Monday, February 28, 2011

The Wisconsin Madness

First, I would like to open with a quote.

“What you wish for is irrelevant. What you have chosen is at hand.” Spock from Star Trek.

You can whine and complain and cry and bitch and moan all you want that the State is cutting into your pension, and reducing your benefits, and hurting you in ways we cannot describe, but the facts are very plain – Wisconsin does not have the money to continue providing gold-plated benefits packages and pensions-in-perpetuity, all things that workers in private industry (read, PRODUCTIVE PEOPLE WHO ACTUALLY PRODUCE SOMETHING) don’t get. The money does not exist. No amount of bitching and whining can fix that. You either take the cuts, or you expect a pink slip. Those are your options.

Skipping out of work on false pretenses, refusing to do your job, spouting vicious, violent rhetoric, subverting the democratic process by leaving the state and refusing to vote, creating signs that equate a man who was voted into office who is making tough decisions with Adolf Hitler, and actually being violent, are not helping your cause – it is just exposing you for what you really are – bloodsucking leeches attached directly to the throats of every hard-working taxpayer in the State of Wisconsin. It is far past time that government workers everywhere get knocked down a peg and actually start getting compensated for more along the lines of what they are producing for society.

A perfect example of someone getting paid far more than they are contributing is the average teacher in Wisconsin, who is costing the State $100,000 per year, getting the best health insurance money can buy, and a guaranteed pension for the remainder of their lives (instead of doing like the rest of us and getting back only what we put in) and then only working 7 hours a day and 9 months a year*. Yeah, you can go bitch about that on the streets of Madison, if you’d like.

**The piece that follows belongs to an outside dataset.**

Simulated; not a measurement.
{"material": "bilayer ThLaTe₆", "family": "van der Waals bilayers", "design": {"layer": "ThLaTe6"}, "joint": "bilayer ThLaTe₆", "method": "Two layers in vacuum, at 0 K, with their atoms and lattice relaxed in r²SCAN+rVV10 (PAW, 500 eV, and 700 eV for the lattice). They are also pressed up to 1.2 Å closer and relaxed again, and the lower minimum is kept. Stiffnesses are those between the layers' centres of mass, with each plane of atoms free to move as a whole, and that for shear is the mean of two directions. The parted layers keep the joint's lattice. Where a crystal has two unlike gaps that alternate, only one is calculated. Band gaps are found on a k-mesh, where any spin–orbit shift is r²SCAN's, and any shift to HSE06 is interpolated from a mesh that may be coarser. Energies and forces have no spin–orbit coupling or dipole correction. No other stacking, magnetic order or charge-density wave is sought.", "check_against_measurements": {"summary": "Against the shear modes of few-layer graphene, hBN and 18 stacks of chalcogenides, measured by Raman scattering or pump and probe, the mean shear stiffness was 38% off in a change between two of them, and it met the check's bar only without Bi₂Te₃ (Zhao et al., 2014), which had been set aside beforehand. It was too low in every case, and by 26 to 62% in the tellurides, among them MnBi₂Te₄ (Bartram et al., 2022), the only magnet or ternary, and one crystal's softer direction was threefold off (Froehlicher et al., 2017). Against breathing modes the normal stiffness was too low in 17 of 20 crystals, and most of its error is from Bi₂Te₃ and MnBi₂Te₄, whose measurements others contradict. The gap was 0.15 Å wider on average than 26 bulk crystals' (Crystallography Open Database), or 0.08 Å without the four whose outermost atoms are pnictogens. The work of separation missed its bar, and at 0.19 J/m² off in a change did no better than predicting none.", "properties": {"shear stiffness": {"bar": "met", "least_change_taken_as_resolved": "40%"}, "normal stiffness": {"bar": "missed, with an error in a change of 76% on all 20 crystals, against a bar of 28%, and 104% for predicting no change", "least_change_taken_as_resolved": "80%"}, "gap between the layers": {"bar": "missed, with an error in a change of 0.33 Å, against a bar of 0.15, and 0.64 for predicting no change", "least_change_taken_as_resolved": "0.35 Å"}}, "failed": {"work of separation": "an error in a change of 0.19 J/m², against a bar of 0.10 and 0.19 for predicting no change"}}, "start": "The layers began as they lie in a library's structure of the crystal, which a learned potential had relaxed. The library doesn't list that structure as measured. Their gap began at 4.13 Å. Once relaxed, they were pressed 1.2 Å closer and relaxed again, which led to the same energy, within 0.002 J/m².", "spins": "The calculation has no spin polarisation.", "k_mesh": [12, 12], "values": {"normal_stiffness_GPa_per_nm": 49.4, "breathing_mode_per_cm": 16.9, "breathing_mode_share_of_rigid_motion": 0.98, "shear_stiffness_GPa_per_nm": 14.3, "shear_modes_per_cm": [9.1, 9.1], "gap_between_outermost_nuclei_angstrom": 3.667, "nearest_atoms": "Te–Te", "nearest_distance_angstrom": 4.29, "work_of_separation_J_per_m2": 0.369, "rigid_pull_angstrom_and_J_per_m2": [[-0.3595, 0.0569], [-0.1795, 0.012], [0.0005, 0.0], [0.1805, 0.0087], [0.3605, 0.0294], [0.5405, 0.0562], [0.7205, 0.0852], [0.9005, 0.1139], [1.0805, 0.1411]], "one_layer_as_it_lies_in_the_joint": {"method": "r²SCAN+rVV10 without spin–orbit coupling", "band_gap_eV": 0}, "bilayer": {"method": "r²SCAN+rVV10 without spin–orbit coupling", "band_gap_eV": 0}}, "structure_before_relaxing": {"lattice_angstrom": [[4.4738, 0.0, 0.0], [0.0, 4.4747, 0.0], [0.0, 0.0, 37.8]], "symbols": ["La", "Te", "Te", "Th", "Te", "Te", "Te", "Te", "La", "Te", "Te", "Th", "Te", "Te", "Te", "Te"], "positions_angstrom": [[0.0, 0.0, 14.329], [0.0, 0.0, 10.943], [0.0, 2.237, 16.836], [2.237, 2.237, 9.99], [2.237, 0.0, 16.831], [2.237, 2.237, 13.282], [2.237, 0.0, 7.606], [0.0, 2.237, 7.607], [2.237, 0.0, 27.688], [2.237, 0.0, 24.302], [2.237, 2.237, 30.194], [0.0, 2.237, 23.348], [0.0, 0.0, 30.19], [0.0, 2.237, 26.641], [0.0, 0.0, 20.964], [2.237, 2.237, 20.966]], "layer": [0, 0, 0, 0, 0, 0, 0, 0, 1, 1, 1, 1, 1, 1, 1, 1]}, "structure": {"lattice_angstrom": [[4.456, 0.0, 0.0], [0.0, 4.4553, 0.0], [0.0, 0.0, 37.8]], "symbols": ["La", "Te", "Te", "Th", "Te", "Te", "Te", "Te", "La", "Te", "Te", "Th", "Te", "Te", "Te", "Te"], "positions_angstrom": [[0.0, 0.0, 14.555], [0.0, 0.0, 11.183], [0.0, 2.228, 17.063], [2.228, 2.228, 10.224], [2.228, 0.0, 17.055], [2.228, 2.228, 13.504], [2.228, 0.0, 7.846], [0.0, 2.228, 7.846], [2.228, 0.0, 27.44], [2.228, 0.0, 24.076], [2.228, 2.228, 29.954], [0.0, 2.228, 23.113], [0.0, 0.0, 29.954], [0.0, 2.228, 26.396], [0.0, 0.0, 20.73], [2.228, 2.228, 20.733]], "layer": [0, 0, 0, 0, 0, 0, 0, 0, 1, 1, 1, 1, 1, 1, 1, 1]}, "run_times": ["r²SCAN+rVV10 relaxation of the lattice in the DFT code, 2 runs (16 atoms): 291 to 423 s each on 16 vCPUs (AMD EPYC).", "r²SCAN+rVV10 relaxation, 3 runs (8 to 16 atoms): 47 to 51 s each on 16 vCPUs (AMD EPYC).", "r²SCAN+rVV10 single points, 9 runs (16 atoms): 118 to 700 s each on 16 vCPUs (AMD EPYC).", "r²SCAN+rVV10 band edges, 2 runs (8 to 16 atoms): 26 to 143 s each on 16 vCPUs (AMD EPYC)."]}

Can I trade you jobs?

Finally, I’d like to close with a quote:

"The process of collective bargaining, as usually understood, cannot be transplanted to the public service“ – Franklin Delano (Hitler McUnionbuster) Roosevelt. Even he understood that public sector workers do not need collective bargaining, and that it would be ultimately detrimental to the nation, as a whole, if they got it.

*Yeah, I had a hard time writing that last part because my Mom is a teacher, but I have to post what I believe, and what I believe is that it is remarkably unfair for you to be working for people who do not get guaranteed pensions, who work at minimum 40 hours a week (but mostly more), who have health insurance that they have to help pay for that does not provide total coverage (copays, deductables, and so forth), and who work 52 weeks per year with the average being one week of paid vacation per year; all while you DO have a guaranteed pension, work less than 40 hours per week, have gold-plated health plans, and work only 9 out of 12 months (but continue receiving paychecks in the 3 months off), and on average, get paid more than the people paying your salary! Sorry Mom. I really am, but I promised myself that when I started this blog I was going to be honest, and this just ain’t right.

It isn’t that I don’t respect teachers – I do. It is just that I would expect a teacher to be paid more in line with their contribution. A typical skilled thought worker in America makes about 45,000 per year. Burdened with 401K costs and health benefits, the cost will go up north of 75 to 85 K for 2080 hours per year of work. That works out to $21.63 per hour take-home before taxes, and $40.86 burdened rate per hour.

A teacher at the same base salary (which is fair) would be north of 95,000 burdened, and over only 1,560 hours per year. That is $28.84 per hour take home and $60.89 burdened.